ACTIVITY
Reproduce exactly the opening lines of the listing, stopping after the line that contains "[DFT (PBEsol)] Pt4V" and including it.

====

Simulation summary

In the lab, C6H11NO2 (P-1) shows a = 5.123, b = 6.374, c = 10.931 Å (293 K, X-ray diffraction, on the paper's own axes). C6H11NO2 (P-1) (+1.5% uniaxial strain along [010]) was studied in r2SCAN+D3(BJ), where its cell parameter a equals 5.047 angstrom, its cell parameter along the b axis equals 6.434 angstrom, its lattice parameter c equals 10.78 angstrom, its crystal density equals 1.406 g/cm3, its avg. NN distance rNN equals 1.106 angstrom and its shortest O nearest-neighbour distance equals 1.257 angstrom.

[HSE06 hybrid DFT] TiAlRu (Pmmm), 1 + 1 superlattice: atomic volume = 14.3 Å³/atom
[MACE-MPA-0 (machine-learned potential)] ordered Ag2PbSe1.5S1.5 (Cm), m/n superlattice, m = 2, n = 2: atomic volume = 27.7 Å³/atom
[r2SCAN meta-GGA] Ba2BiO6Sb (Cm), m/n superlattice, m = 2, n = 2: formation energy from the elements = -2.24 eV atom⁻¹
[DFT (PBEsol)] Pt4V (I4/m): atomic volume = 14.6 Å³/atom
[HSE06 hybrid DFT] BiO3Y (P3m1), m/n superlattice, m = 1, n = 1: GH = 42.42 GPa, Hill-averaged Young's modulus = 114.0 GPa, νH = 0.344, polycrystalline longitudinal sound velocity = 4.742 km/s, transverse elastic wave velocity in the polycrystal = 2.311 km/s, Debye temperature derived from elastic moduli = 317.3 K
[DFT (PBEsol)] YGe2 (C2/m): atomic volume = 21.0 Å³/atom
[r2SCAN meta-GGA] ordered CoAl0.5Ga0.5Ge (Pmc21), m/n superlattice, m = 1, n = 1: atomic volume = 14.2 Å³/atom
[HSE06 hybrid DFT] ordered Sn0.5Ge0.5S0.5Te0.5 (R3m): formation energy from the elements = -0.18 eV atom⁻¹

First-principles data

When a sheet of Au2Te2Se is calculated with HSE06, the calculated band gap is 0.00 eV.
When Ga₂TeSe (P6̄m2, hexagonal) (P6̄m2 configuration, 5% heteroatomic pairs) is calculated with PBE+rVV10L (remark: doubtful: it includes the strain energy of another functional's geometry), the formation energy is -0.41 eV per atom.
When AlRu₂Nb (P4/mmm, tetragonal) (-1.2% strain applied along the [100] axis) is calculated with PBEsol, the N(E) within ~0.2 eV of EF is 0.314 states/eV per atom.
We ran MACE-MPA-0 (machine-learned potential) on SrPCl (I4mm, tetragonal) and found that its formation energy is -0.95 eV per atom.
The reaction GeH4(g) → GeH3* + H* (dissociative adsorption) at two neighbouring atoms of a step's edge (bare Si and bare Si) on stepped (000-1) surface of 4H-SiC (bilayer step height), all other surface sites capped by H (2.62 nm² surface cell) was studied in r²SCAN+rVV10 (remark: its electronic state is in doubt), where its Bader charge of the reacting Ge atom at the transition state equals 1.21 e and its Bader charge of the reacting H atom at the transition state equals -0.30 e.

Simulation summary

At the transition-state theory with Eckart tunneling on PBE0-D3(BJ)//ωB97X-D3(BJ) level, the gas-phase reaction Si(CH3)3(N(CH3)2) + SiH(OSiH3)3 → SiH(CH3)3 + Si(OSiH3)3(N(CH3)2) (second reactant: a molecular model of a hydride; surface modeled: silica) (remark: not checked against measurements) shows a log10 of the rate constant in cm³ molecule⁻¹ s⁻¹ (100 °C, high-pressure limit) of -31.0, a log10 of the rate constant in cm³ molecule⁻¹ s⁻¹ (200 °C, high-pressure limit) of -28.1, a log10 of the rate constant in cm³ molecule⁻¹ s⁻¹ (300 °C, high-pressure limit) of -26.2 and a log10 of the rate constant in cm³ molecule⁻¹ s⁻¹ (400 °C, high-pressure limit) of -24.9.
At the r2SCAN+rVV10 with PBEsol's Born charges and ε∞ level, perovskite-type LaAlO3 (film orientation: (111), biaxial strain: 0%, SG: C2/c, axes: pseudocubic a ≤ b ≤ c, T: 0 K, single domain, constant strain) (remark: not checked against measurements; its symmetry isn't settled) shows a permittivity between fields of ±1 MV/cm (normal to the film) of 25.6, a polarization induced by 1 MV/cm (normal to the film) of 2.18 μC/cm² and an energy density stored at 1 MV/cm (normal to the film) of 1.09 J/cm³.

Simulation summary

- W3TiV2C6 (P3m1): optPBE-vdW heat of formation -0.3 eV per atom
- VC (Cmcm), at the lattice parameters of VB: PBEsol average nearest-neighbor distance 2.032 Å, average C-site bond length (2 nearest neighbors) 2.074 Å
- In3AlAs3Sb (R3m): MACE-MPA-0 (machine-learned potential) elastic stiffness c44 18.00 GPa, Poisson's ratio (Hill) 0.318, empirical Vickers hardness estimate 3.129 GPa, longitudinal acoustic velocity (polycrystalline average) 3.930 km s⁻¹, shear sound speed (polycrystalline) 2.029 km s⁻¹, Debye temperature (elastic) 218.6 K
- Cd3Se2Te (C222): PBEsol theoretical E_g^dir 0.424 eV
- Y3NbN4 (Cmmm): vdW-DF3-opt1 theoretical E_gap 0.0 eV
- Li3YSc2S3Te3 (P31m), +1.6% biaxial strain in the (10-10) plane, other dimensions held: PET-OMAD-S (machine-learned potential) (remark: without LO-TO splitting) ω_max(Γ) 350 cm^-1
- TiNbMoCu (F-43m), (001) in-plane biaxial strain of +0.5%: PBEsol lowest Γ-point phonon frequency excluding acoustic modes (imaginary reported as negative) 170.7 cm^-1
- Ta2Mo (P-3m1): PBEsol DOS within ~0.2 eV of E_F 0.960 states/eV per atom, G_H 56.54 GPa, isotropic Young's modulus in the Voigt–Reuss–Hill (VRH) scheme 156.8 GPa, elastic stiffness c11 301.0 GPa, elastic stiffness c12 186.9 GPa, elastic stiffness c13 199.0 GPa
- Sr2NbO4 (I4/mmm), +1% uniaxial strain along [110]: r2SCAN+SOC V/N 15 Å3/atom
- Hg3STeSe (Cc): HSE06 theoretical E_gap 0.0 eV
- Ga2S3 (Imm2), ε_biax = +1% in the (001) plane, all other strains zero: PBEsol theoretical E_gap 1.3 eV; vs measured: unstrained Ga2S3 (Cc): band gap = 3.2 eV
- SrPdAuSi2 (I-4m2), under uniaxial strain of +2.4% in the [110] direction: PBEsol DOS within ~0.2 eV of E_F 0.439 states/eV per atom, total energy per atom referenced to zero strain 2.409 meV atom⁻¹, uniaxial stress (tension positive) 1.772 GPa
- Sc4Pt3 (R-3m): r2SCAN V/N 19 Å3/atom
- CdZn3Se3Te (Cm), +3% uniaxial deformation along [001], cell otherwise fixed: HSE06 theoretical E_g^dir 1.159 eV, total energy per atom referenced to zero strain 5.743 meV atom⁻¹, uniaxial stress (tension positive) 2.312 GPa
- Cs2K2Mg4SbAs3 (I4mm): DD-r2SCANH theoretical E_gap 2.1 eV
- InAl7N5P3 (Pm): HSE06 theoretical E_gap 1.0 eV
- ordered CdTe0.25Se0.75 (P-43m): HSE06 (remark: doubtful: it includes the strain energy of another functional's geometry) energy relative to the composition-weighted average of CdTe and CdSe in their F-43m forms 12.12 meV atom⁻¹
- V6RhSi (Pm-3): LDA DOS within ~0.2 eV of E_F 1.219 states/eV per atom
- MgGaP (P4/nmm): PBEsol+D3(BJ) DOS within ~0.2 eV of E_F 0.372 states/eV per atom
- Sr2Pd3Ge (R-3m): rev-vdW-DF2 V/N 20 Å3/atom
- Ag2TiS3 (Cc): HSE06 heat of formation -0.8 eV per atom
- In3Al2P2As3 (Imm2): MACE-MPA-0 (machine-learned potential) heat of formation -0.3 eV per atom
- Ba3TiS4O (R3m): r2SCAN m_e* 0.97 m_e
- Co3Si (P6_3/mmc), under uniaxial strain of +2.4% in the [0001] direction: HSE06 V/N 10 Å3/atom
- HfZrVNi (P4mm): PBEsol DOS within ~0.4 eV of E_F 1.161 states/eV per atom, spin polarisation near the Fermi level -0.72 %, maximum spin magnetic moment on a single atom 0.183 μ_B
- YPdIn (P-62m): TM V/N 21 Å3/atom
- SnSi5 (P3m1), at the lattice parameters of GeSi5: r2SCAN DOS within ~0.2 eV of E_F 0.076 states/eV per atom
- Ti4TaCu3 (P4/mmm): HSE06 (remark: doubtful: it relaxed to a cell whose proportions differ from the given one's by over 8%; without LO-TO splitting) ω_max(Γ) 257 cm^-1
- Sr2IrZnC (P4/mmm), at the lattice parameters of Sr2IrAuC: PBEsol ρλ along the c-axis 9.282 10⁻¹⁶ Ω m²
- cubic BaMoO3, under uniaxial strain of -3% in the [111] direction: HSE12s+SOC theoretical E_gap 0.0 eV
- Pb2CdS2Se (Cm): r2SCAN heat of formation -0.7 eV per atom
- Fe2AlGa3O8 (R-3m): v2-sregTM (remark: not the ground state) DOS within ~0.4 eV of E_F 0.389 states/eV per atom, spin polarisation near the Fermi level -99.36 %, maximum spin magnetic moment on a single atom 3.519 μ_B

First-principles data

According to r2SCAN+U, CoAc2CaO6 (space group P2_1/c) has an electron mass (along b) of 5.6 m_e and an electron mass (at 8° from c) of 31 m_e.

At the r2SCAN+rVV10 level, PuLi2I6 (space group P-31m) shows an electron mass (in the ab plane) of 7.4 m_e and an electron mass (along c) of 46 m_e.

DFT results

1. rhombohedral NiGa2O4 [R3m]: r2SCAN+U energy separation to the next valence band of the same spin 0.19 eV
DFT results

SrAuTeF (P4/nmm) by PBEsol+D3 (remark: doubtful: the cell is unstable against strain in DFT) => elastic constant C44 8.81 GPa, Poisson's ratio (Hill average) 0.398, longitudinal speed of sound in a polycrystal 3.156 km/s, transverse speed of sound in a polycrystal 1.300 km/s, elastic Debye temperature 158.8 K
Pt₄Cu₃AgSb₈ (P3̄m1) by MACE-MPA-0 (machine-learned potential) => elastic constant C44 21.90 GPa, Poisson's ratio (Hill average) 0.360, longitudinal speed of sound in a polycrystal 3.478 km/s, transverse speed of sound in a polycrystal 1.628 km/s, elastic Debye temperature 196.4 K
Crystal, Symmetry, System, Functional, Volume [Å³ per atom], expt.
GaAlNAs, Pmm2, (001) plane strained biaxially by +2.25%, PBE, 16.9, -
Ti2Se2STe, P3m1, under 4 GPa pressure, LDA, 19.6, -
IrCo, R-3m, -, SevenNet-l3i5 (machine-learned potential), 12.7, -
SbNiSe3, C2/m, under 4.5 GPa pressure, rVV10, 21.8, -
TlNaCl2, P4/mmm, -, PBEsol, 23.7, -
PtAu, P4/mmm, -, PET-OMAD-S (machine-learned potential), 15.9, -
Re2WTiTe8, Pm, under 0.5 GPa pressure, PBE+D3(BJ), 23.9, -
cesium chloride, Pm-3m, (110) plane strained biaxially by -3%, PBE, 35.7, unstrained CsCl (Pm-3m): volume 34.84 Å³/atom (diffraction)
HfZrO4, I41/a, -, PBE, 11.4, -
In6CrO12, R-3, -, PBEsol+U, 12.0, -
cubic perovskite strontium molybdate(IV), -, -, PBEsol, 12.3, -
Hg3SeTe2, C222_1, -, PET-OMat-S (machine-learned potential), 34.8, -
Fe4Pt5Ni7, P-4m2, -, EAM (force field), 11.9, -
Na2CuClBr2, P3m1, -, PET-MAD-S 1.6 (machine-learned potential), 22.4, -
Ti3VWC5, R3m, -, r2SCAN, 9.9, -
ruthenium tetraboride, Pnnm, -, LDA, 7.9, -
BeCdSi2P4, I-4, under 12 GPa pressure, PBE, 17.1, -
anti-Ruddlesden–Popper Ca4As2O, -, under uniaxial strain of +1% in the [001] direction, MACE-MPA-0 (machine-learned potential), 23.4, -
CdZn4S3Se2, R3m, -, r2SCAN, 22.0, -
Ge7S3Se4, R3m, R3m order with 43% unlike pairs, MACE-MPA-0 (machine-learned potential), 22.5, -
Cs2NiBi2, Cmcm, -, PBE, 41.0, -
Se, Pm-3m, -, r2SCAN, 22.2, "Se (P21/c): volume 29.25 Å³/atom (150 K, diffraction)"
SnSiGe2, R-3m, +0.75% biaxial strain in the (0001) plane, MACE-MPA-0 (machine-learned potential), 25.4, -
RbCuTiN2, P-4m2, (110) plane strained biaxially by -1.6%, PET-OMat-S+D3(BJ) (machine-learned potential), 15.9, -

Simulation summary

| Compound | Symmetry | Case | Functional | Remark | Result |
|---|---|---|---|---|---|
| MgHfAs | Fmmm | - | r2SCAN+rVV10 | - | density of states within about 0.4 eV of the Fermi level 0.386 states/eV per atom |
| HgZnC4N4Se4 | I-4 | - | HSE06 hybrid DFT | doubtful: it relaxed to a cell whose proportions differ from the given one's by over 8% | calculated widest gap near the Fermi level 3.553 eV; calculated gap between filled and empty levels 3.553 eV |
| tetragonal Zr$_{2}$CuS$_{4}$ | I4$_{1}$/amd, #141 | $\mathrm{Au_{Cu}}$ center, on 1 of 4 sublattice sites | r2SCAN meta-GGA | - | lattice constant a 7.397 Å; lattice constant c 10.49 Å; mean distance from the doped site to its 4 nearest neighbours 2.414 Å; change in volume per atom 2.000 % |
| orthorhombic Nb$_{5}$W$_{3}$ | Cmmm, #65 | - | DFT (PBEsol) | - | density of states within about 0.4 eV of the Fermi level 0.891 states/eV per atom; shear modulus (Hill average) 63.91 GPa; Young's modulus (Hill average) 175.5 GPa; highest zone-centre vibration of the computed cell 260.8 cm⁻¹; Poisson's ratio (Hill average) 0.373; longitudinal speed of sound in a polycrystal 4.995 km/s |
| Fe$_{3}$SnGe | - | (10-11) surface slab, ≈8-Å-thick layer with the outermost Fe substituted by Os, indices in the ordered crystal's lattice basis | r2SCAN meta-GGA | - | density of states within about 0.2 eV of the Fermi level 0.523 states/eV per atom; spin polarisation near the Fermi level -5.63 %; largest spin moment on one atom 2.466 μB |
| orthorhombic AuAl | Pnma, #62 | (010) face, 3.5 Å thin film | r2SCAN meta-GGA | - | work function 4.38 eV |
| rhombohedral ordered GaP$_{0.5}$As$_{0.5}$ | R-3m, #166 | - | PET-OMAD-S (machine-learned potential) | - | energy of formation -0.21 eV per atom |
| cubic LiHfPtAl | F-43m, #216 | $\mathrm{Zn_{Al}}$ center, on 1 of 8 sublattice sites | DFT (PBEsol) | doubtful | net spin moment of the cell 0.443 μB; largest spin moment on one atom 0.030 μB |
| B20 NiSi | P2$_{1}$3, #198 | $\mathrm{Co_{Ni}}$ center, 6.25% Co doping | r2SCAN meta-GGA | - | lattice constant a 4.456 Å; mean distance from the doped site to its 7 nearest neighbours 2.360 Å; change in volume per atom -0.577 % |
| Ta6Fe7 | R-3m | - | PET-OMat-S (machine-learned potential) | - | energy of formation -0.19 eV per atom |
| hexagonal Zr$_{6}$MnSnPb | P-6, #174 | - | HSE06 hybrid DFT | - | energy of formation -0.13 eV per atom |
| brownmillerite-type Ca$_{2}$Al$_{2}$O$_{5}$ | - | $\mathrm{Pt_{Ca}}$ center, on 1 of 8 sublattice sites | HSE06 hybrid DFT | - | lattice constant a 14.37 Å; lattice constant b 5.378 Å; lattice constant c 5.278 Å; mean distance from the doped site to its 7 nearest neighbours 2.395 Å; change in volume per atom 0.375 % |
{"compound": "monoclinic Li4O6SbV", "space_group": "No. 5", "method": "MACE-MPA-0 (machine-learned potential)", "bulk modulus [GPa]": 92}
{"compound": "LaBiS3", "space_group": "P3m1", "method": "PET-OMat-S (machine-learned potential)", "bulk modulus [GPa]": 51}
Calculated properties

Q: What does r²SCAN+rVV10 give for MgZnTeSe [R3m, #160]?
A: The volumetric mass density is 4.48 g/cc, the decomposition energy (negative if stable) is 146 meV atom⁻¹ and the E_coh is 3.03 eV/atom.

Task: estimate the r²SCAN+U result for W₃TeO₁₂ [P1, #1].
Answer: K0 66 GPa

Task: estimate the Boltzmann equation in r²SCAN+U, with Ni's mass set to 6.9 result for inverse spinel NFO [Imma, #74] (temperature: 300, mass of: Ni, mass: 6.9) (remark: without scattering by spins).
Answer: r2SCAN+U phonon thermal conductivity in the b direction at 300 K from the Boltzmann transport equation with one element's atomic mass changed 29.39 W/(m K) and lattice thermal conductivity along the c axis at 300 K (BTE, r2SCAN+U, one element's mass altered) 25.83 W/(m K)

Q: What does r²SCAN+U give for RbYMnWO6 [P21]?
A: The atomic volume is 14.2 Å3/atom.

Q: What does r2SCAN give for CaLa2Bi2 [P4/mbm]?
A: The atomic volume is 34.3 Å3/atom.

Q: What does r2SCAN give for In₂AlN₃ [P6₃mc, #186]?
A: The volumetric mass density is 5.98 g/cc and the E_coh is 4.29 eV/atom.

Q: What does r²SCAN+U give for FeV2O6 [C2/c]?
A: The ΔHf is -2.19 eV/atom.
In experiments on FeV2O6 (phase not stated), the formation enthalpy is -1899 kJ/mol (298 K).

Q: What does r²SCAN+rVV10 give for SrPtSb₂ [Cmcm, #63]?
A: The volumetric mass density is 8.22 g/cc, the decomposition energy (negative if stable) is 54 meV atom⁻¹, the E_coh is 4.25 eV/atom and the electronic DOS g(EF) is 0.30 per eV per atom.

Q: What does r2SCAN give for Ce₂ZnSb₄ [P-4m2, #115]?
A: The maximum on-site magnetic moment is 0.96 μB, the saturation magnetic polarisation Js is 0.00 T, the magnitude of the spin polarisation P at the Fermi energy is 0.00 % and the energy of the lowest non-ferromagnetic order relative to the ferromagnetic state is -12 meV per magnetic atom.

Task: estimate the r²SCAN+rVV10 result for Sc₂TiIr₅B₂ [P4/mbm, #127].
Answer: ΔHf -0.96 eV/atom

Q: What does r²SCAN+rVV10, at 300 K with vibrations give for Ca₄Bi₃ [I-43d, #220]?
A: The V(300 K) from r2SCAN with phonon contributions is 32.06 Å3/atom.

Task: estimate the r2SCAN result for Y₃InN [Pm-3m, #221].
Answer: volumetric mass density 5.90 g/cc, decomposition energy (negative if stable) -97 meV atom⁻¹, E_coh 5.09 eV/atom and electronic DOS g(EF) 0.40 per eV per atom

====

ANSWER BELOW
Simulation summary

In the lab, C6H11NO2 (P-1) shows a = 5.123, b = 6.374, c = 10.931 Å (293 K, X-ray diffraction, on the paper's own axes). C6H11NO2 (P-1) (+1.5% uniaxial strain along [010]) was studied in r2SCAN+D3(BJ), where its cell parameter a equals 5.047 angstrom, its cell parameter along the b axis equals 6.434 angstrom, its lattice parameter c equals 10.78 angstrom, its crystal density equals 1.406 g/cm3, its avg. NN distance rNN equals 1.106 angstrom and its shortest O nearest-neighbour distance equals 1.257 angstrom.

[HSE06 hybrid DFT] TiAlRu (Pmmm), 1 + 1 superlattice: atomic volume = 14.3 Å³/atom
[MACE-MPA-0 (machine-learned potential)] ordered Ag2PbSe1.5S1.5 (Cm), m/n superlattice, m = 2, n = 2: atomic volume = 27.7 Å³/atom
[r2SCAN meta-GGA] Ba2BiO6Sb (Cm), m/n superlattice, m = 2, n = 2: formation energy from the elements = -2.24 eV atom⁻¹
[DFT (PBEsol)] Pt4V (I4/m): atomic volume = 14.6 Å³/atom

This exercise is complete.